What other store is there where there are lots of employees (you can't ever have enough, of course), who are both knowledgeable and enjoy what they do?
If you don't think they are good enough, why don't you think for a minute what a Microsoft store would be like?
If you must call it that, sure I'll be the fist "Cultist" to step up. I love Apple Stores. The Design, much like their Computers, are crafted to please certain sensibilities. I am sorry that I am a man-child and I can't understand how a "Real" computer works. I am however not sorry that I have very rarely had a less than fabulous experience.

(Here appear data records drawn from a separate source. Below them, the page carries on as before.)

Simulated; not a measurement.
{"formula": "CaNb2O6", "space_group": "P-31m", "property": "band gap", "method": {"name": "HSE06, without phonons or spin–orbit coupling, but for the values that name the coupling", "program": "dft", "known_error": "In our tests on 35 oxides of early transition metals to which it gave over 4 eV, HSE06's gap was always wider than the measured one, mostly an edge of absorption, by 1.0 eV on average."}, "structure": {"cell": {"a": 5.276, "c": 4.953}, "sites": [["Ca", "1a", 0, 0, 0], ["Nb", "2d", "1/3", "2/3", 0.5], ["O", "6k", 0.3695, 0, 0.2829]], "relaxed_in": "r²SCAN", "starting_structure": "a calculated one from the Open Quantum Materials Database"}, "values": {"band_gap_eV": 5.17, "gap_type": "direct", "valence_top_at": "M", "conduction_bottom_at": "M", "least_direct_gap_eV": 5.17, "band_gap_with_spin_orbit_eV": 5.17}, "ground_state": {"method": "r²SCAN", "program": "dft", "energy_above_hull_meV_per_atom": 47, "band_gap_eV": 4.09, "magnetic_order": "none"}, "notes_on_the_results": {"notes": ["Spin–orbit coupling doesn't change the gap in r²SCAN on this structure, and so is taken not to change HSE06's.", "The remaining notes are on the crystal's structure and ground state.", "The crystal lies 47 meV per atom above another structure of this formula, a measured one (COD 9000191) in space group Pbcn."]}, "run_times": {"this_property": ["HSE06 single point (9 atoms, 4×4×4 k-mesh): 14 s on 16 vCPUs (AMD EPYC).", "r²SCAN+SOC single point with band energies (9 atoms, 96 k-points, with a search for the band edges): 41 s on 16 vCPUs (Intel Xeon).", "Together these used 15 vCPU-minutes.", "Of these, the runs added for a study of the band edges with spin–orbit coupling used 11 vCPU-minutes."]}}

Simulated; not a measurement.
{"formula": "Pr2ZnPdO6", "space_group": "P2_1/c", "property": "band gap", "method": {"name": "HSE06, without phonons or spin–orbit coupling", "program": "our DFT code", "known_error": "We have no test on such crystals, and in our tests on nine compounds of Pd, Pt or Ir without moments, none an oxide, fluoride or chloride, HSE06 missed the measured gap by 0.3 eV on average, either way."}, "notes": ["If this gap lies between the filled and the empty d levels of Pd, excitations within that shell can absorb light far below it.", "Real 4f levels can lie within the gap, and absorb light below it.", "Coordinates of k are in the reciprocal axes of the conventional cell.", "The remaining notes are on the crystal's structure and ground state.", "Pr is calculated as trivalent, with its 4f electrons held in the core, so their moment and levels are left out. Its PAW file is pslibrary's, regenerated with an added f projector that was set by agreement with VASP.", "Pr's filled 4f level can really lie above the anions' bands, and narrow the gap greatly. Pr₂O₃'s measured optical gap is 3.9 eV (quoted by Boust et al., arXiv:2110.00400), while in our test HSE06 gave 5.3 with Pr's 4f shell frozen."], "structure": {"cell": {"a": 5.512, "b": 5.7, "c": 9.584, "beta": 125.06}, "sites": [["Pr", "4e", 0.2637, 0.0581, 0.7496], ["Zn", "2a", 0, 0, 0], ["Pd", "2d", 0.5, 0, 0.5], ["O", "4e", 0.1632, 0.0226, 0.2525], ["O", "4e", 0.2543, 0.702, 0.047], ["O", "4e", 0.349, 0.2097, 0.048]], "relaxed_in": "r²SCAN", "starting_structure": "a calculated one from the Alexandria database"}, "values": {"band_gap_eV": 2.96, "gap_type": "direct", "valence_top_at": "zone-boundary point k = (0.5, 0.5, −0.5)", "conduction_bottom_at": "zone-boundary point k = (0.5, 0.5, −0.5)", "least_direct_gap_eV": 2.96}, "ground_state": {"method": "r²SCAN", "program": "our DFT code", "energy_above_hull_meV_per_atom": 0, "band_gap_eV": 1.73, "magnetic_order_without_4f_moments": "none"}, "run_times": {"this_property": ["Our DFT code, HSE06 single point (20 atoms, 32 k-points): 52 s on 16 vCPUs (Intel Xeon)."]}}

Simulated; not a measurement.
{"formula": "Rb3Sb", "space_group": "P6_3/mmc", "property": "refractive index and optical absorption", "method": {"name": "r²SCAN+rVV10 by independent particles, moved to HSE06's gap, without excitons, local fields, phonons or spin–orbit coupling", "program": "dft", "known_error": "In our tests on 54 crystals with direct gaps over 1.2 eV, it missed the refractive index measured below the gap by 3% on average, while Abbe numbers were about a quarter too high, and absorption near the edge was often only half the measured."}, "notes": ["If p, d or f levels of Sb form a band edge, spin–orbit coupling mixes them, which can shrink the spread between polarisations."], "caution": "Some of these results are doubtful; see the notes after them.", "structure": {"cell": {"a": 6.306, "c": 11.124}, "sites": [["Rb", "2b", 0, 0, 0.25], ["Rb", "4f", "1/3", "2/3", 0.5837], ["Sb", "2c", "1/3", "2/3", 0.25]], "relaxed_in": "r²SCAN+rVV10", "starting_structure": "a calculated one from the Materials Project"}, "values": {"refractive_index_at_long_wavelengths": 2.56, "electronic_permittivity": 6.57, "refractive_index_at_589_nm": 2.39, "refractive_index_at_589_nm_by_polarisation": {"across c": 2.01, "along c": 3.02}, "birefringence_at_long_wavelengths": 0.172, "birefringence_at_589_nm": 1.015, "abbe_number": null, "onset_of_direct_absorption_at_1_per_μm_eV": 0.86, "onset_above_band_gap_eV": 0.21, "onset_of_direct_absorption_at_10_per_μm_eV": 1.84, "direct_absorption_at_589_nm_per_μm": 28, "efficiency_of_an_ideal_solar_cell_0.5_μm_thick_by_direct_absorption_percent": 18.2}, "ground_state": {"method": "r²SCAN+rVV10", "program": "dft", "energy_above_hull_meV_per_atom": 0, "magnetic_order": "none"}, "notes_on_the_results": {"notes": ["Every transition is moved up by 0.21 eV, which makes the least direct gap 0.77 eV, as in HSE06. The band gap in HSE06 is 0.65 eV, and without phonons nothing is absorbed between the two.", "The transition across r²SCAN+rVV10's least direct gap, at Γ, is allowed: its Kane energy 2|p|²/m is 1.32 eV, as a mean over polarisations (0.00 across c and 4.0 along c).", "Some polarisation reaches 1 per μm at 0.78 eV, and at 0.99 eV all of them do, a spread of 0.21 eV. By axis, it is first reached at 0.99 eV across c and 0.78 eV along c.", "Up to 8 eV, the mean ε₂, smoothed, has peaks of 7.1 at 2.0 eV, 8.0 at 2.8 eV, 7.2 at 3.6 eV and 2.7 at 6.5 eV.", "Light of 589 nm lies above the direct gap, so the index there is the real part of a complex one, which we haven't tested and which can change fast with the wavelength. The mean index doesn't rise from 656 nm to 486, where it is 3.33 and 2.50, so it has no Abbe number.", "Sunlight (AM1.5G) offers 61.1 mA/cm² above the band gap of 0.65 eV, of which a film 500 nm thick on a mirror, with no reflection at its front, absorbs 52.8 by direct transitions. With only the radiative loss of a perfect absorber with that gap, a film's efficiency would be 18.2%.", "Spin–orbit coupling, which is left out, narrows the least direct gap by 0.12 eV, and may move the onsets by as much.", "The onsets share the error of HSE06's gap. In our tests on 27 semiconductors to which it gave under 1 eV, HSE06 missed the measured gap by 0.2 eV on average.", "The remaining notes are on the crystal's structure and ground state.", "In r²SCAN+rVV10, a gap as narrow as this crystal's is often half the real one, or less."]}, "run_times": {"this_property": ["HSE06 single point with band energies (8 atoms, 75 k-points, bands at 6 k-points): 39 s on 16 vCPUs (AMD EPYC).", "r²SCAN+rVV10 single point with independent-particle optics, 2 runs (8 atoms, 144 k-points): 24 s (1 k-point for the optics, 16 empty bands) and 5.0 min (63 empty bands) on 4 vCPUs (AMD EPYC).", "Together these used 32 vCPU-minutes."]}}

So YES, I think the figures are realistic. Nothing is perfect. I think peoples perception of what any store should be is tainted by thing like megamarts and fastfood. People seem to want clerks and sales people to kiss their asses and process their outrageous demands for pennies on the dollars. Whats up with that?
A microsoft store would have xbox360s ,zunes , Tvs showing media center extenders. A and about 30 differnt desktops and every version of vista. While an apple has only about 8 differnt computters (really 5).
Well I wouldn't go so far as to say that Apple stores have amazing architecture. However the interior design is appealing even though its minimalist. The atmosphere isn't bad, its somewhat calming. Oddly even when the store is crowded and busy, the sale people are calm and nice. The only thing lame is the whole no cash payment on iPhones.
Nothing special in an APPLE store, just APPLE products and friendly people to sell them to you. What's the big deal?
@barrygeorge001:
this issue plagues gadget fans and IT savvy individuals regardless of venue
To quote the Simpsons"This place has a creepy Manson family vibe to it."
Just looking at the Apple store makes me uneasy. They always have this sterile, white glow about them that makes me feel like they will be giving me a frontal lobotomy to "fit in".
Is it just me, or are the Sony Style Stores one million times cooler than an apple store?
Apple is like a luxury car- you don't need it, you want it. And it does it's thing better than its plebeian competition. And just like a luxury car, part of the allure is the presentation. It's also nice to know that I can pick up anything they sell without having to wonder if there's a Mac version out there.
Like it or hate it, you can't deny that the approach is working wonders for Steve & Co.